This is the term for the size of the light beam leaving the eyepiece and entering your eye. You might wonder why exit pupil matters when buying a telescope and actually it doesn’t (in contrast to binoculars where the eyepiece is fixed in focal length), but it is still worth noting for a couple of reasons. In theory a large exit pupil is good as it means that the maximum light enters your eye, but only up to a point. It cannot be larger than the actual pupil of your eye or the light is wasted. The size of your pupil in the dark is difficult to measure, but it decreases with age. If you are a child of ten, your exit pupil will be 7.7mm (see http://www.stargazing.net/naa/scopemath.htm), if you are 30, it will be 6.9mm, and if you are 60, it will be 5.7mm. The exit pupil is the aperture of the telescope divided by the magnification. This means that the exit pupil is the focal length of the eyepiece divided by the focal ratio of the telescope. Hence an older person cannot profitably use an eyepiece that is more than five times the focal ratio of their telescope. So if they have a 80mm telescope which is f = 5, their maximum eyepiece is 25mm. A 10 year old child by contrast can use an eyepiece up to 35mm. However if the telescope has a high focal ratio, say f = 10, you can never have an exit pupil as large as 5mm as the largest commercial eyepiece is 40mm. Now let’s look at narrow exit pupils. In theory a telescope can bear a magnification up to twice its aperture (in mm). So a 80mm telescope can “take” up to 160x magnification. But this produces an exit pupil of 0.5mm and in my opinion this is literally intolerable.
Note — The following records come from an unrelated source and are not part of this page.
Relaxed structures: amorphous SiO2/HfO2 with an oxide layer of 75% Ga and 25% Zr

Each slab has the added oxide between SiO2 below and HfO2 above. Learned potentials melted, quenched and relaxed it. DFT then relaxed only its middle, for up to 12 steps.

A slab (Ga6Hf24O109Si24Zr2), relaxed in r2SCAN:
165
Lattice="10.5 0 0 0 10.5 0 0 0 29" pbc="T T F"
O 1.223 1.496 5.443
O 0.797 4.043 5.436
O 8.543 4.627 5.412
O 10.306 6.548 5.434
O 3.434 2.932 5.727
O 5.775 4.204 5.673
O 0.224 9.252 5.771
Si 10.056 5 5.916
Si 1.808 2.898 6.052
Si 1.114 0.074 6.224
Si 7.151 4.893 6.236
O 6.842 6.506 6.268
O 2.092 7.518 6.264
Si 0.482 7.724 6.316
O 2.669 10.062 6.277
Si 4.738 3.371 6.63
O 4.549 8.046 6.574
Si 3.081 8.616 6.912
Si 5.918 7.465 7.205
O 5.706 2.26 7.4
O 10.038 4.964 7.547
O 0.391 0.531 7.592
O 1.788 3.089 7.689
O 7.397 4.171 7.682
O 6.677 8.809 7.687
O 8.363 1.619 7.777
O 4.088 4.281 7.826
O 0.072 7.45 7.891
Si 7.131 2.637 8.167
Si 9.507 0.617 8.4
O 5.611 6.534 8.497
O 2.691 8.867 8.477
O 8.942 9.605 8.504
Si 2.647 4.184 8.562
O 1.87 5.605 8.551
Si 0.286 5.98 8.572
Si 7.537 9.067 9.032
O 9.753 1.486 9.748
O 7.671 7.576 9.725
O 7.263 2.669 9.762
Si 6.52 6.482 9.838
O 10.136 5.959 10.03
Si 2.805 9.224 10.029
O 2.753 3.696 10.107
O 6.85 9.998 10.129
O 2.147 0.179 10.234
O 4.402 9.322 10.335
Si 8.67 2.347 10.577
O 2.143 8.127 11.04
O 9.262 3.741 11.065
O 6.373 5.675 11.122
Si 5.558 10.073 11.134
Si 10.038 5.116 11.424
O 5.427 1.154 11.466
Si 2.188 3.557 11.649
O 10.419 10.407 11.623
Si 1.4 0.51 11.655
O 8.107 1.494 11.817
O 1.491 2.1 11.873
O 1.038 4.712 11.87
Si 6.613 1.869 12.331
O 6.448 3.411 12.55
O 9.108 5.895 12.511
O 5.738 9.32 12.563
O 3.343 3.716 12.744
Si 1.946 8.427 12.66
O 2.222 10.052 12.755
O 0.4 8.144 13.178
Ga 9.84 9.769 13.203
Zr 6.946 5.196 13.323
O 8.153 9.114 13.368
O 3.037 7.578 13.474
O 6.7 0.955 13.723
O 5.511 6.479 13.725
Si 6.752 9.75 13.767
Ga 9.737 6.865 14.205
O 10.438 0.334 14.473
Ga 3.531 3.586 14.525
Si 4.121 6.87 14.464
O 0.665 5.888 14.714
O 8.32 5.714 14.826
O 6.502 4.026 15.044
O 3.46 5.459 15.012
O 4.586 2.273 15.207
O 6.308 9.69 15.313
O 8.483 2.473 15.451
O 9.362 8.028 15.646

Relaxed structures: P63/mmc Ru(10-10) on I-42d CuGaSe2(101)

6 cells of Ru(10-10) on 2 of CuGaSe2(101), with [1-210] along [010]; the film is strained by +3.6% and −3.3% in the plane and +0.1% along its normal. The learned potential PET-MAD placed the film on the substrate, for up to three pairs of terminations. DFT then relaxed up to 6 Å on each side of the interface, with the rest of the substrate held and the rest of the film rigid, and the same atoms of each slab alone.

The interface (Cu20Ga20Ru60Se40), relaxed in r2SCAN+rVV10:
140
Lattice="5.5943 0 0 0 12.3769 0 0 0 50.4" pbc="T T F"
Se 3.815 1.667 7.675
Se 1.018 7.855 7.675
Cu 5.514 0.382 8.365
Cu 2.717 6.571 8.365
Cu 5.272 2.949 8.961
Cu 2.475 9.137 8.961
Se 4.3 5.226 9.258
Se 1.503 11.415 9.258
Ga 2.882 1.01 9.767
Ga 0.085 7.199 9.767
Se 1.42 2.841 10.512
Se 4.217 9.029 10.512
Ga 2.802 4.752 11.108
Ga 0.004 10.941 11.108
Se 4.192 0.419 11.747
Se 1.395 6.607 11.747
Cu 5.589 2.265 12.35
Cu 2.792 8.454 12.35
Se 4.217 4.126 12.974
Se 1.42 10.314 12.974
Cu 0 5.989 13.597
Cu 2.797 12.177 13.597
Se 1.399 1.654 14.202
Se 4.196 7.842 14.202
Ga 2.797 3.527 14.845
Ga 0 9.715 14.845
Se 1.377 5.39 15.469
Se 4.174 11.579 15.469
Ga 0 1.065 16.093
Ga 2.797 7.253 16.093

The effect of such a narrow beam of light (if the object is bright enough) entering the eye is alarming. Even with an exit pupil of 1mm I can see back-illuminated floaters in my field of view and it is impossible to concentrate on the object. Hence I would not recommend a eyepiece which has a focal length which is less than the focal ratio of the telescope (so 5mm in the case given here).

 

Eye relief

Eye relief technically speaking is the distance between the top of the lens in the eyepiece and your eye. You should never put your eye on top of the eyepiece. You not see the image properly and you will dirty the eyepiece. This seems obvious, but it is surprising how many people think you have to ram your eye right up against the eyepiece. Move your eye up and down until you see the image clearly and feel comfortable viewing it. In practice eye relief equates with comfort; the longer the eye relief the more comfortable is the viewing. Longer focal length eyepieces tend to have good eye relief whereas short focal eyepieces have poor eye relief. One way round this is to use a Barlow lens which retains the eye relief of the original eyepiece. More expensive eyepieces (e.g. Tele Vue eyepieces) have very good eye relief but they are extremely expensive; probably more expensive than your telescope! Eye relief is particularly important if you wear glasses. as by definition you cannot get your eye close to the eyepiece. It is best not to use glasses when observing but not everyone can do this.

 

Field of view

The field of view is the view one gets through an eyepiece. It is the so-called apparent field of view (AFOV) which is measured in degrees divided by the magnification. The magnification for a given telescope is determined by the focal length of the eyepiece: the shorter the focal length, the higher the magnification and hence the field of view is narrower. The desirable aspect of an eyepiece is a higher AFOV (like the aperture of the telescope). Traditional eyepieces have narrow AFOVs (perhaps about 40 degrees) and poor eye relief. They are the type of eyepieces (usually Huygens marked H or Ramsdens marked R) that one gets with cheap telescopes; they are pretty useless even when they are made of glass. In 1860, the Plössl eyepiece was introduced with a AFOV of about 50-55 degrees and reasonable eye relief in the longer focal lengths. Most standard eyepieces are variants of the Plössl. Then in 1979 Albert Nagler introduced the Nagler eyepiece with an AFOV of 82 degrees, thus producing a “porthole” view of space. His firm – Tele Vue – later introduced the Ethos eyepiece with an AFOV of 100-110 degrees. Explore also makes 100 degree AFOV eyepieces. They are wonderful eyepieces but very expensive and also very heavy (some of them can weigh more than a kilogram) which makes them particularly problematic for Dobsonians. You can buy much cheaper generic wide angle eyepieces. With these wide-angle eyepieces one can get a field of view of two or three Moon widths even at pretty high magnifications.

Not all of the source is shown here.